Sure, Unicorns are adorable and hip these days, but why see yourself as a middling tech startup valued in the single digit billions when you can aim even higher?
If Snapchat can get a $12 billion valuation for helping people make their dick pics disappear, why can't you try to more than double that if your startup actually deals with, like, money?
Right, online lender SoFi?
The company raised $1 billion in September, helping establish Mike Cagney's endeavor as one of the best-funded startups in Silicon Valley.
The fund-raising was the biggest financing round by any company in the fintech industry.
Cagney is taking SoFi up against online lenders and brick-and-mortar banks alike — and pursuing a $30 billion valuation.
Three. Zero... Billion.
"We have a path that we're executing against, and it's around the idea that these are things, we think, [will] get us to a $30 billion valuation," he said in an interview with Business Insider.
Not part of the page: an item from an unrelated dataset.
Computed values

amorphous SiO₂ surface with an OH density of 4.1 nm⁻², (cyclopentadienyl)trimethoxohafnium adsorbed on a full inhibitor layer of bis(dimethylamino)dimethylsilane (bound by SiMe2(NMe2)2 + H* → SiC4H12N* + C2H7N; 2.1 per nm²), 1.45 nm² supercell by HSE06-D3(BJ)//r²SCAN+rVV10 (remark: not checked against measurements; one patch of a glass that a learned potential made; the slab has a lower form) => adsorption energy for molecular (undissociated) adsorption, negative if favorable -0.77 eV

Fidelity's recent cynicism notwithstanding, the path to an enormous valuation for a well-known FinTech startup these days seems to go a lot like this:
- Ask for it.
- Get it.
As Cagney tells BI in the story, Dodd-Frank and the culture that surrounds it have made the potential future bright for online lending, and SoFi is already up and running with serious revenue. If Pinterest can raise two Series G rounds at an $11 billion valuation, Cagney can sure as sh!t ask for almost three times that with a straight face... we guess.
But what do we do with nomenclature now? At $30 billion, SoFi is less a "Unicorn" than a dragon spitting per-money investment fire across a landscape littered with doubt and cloud storage plays.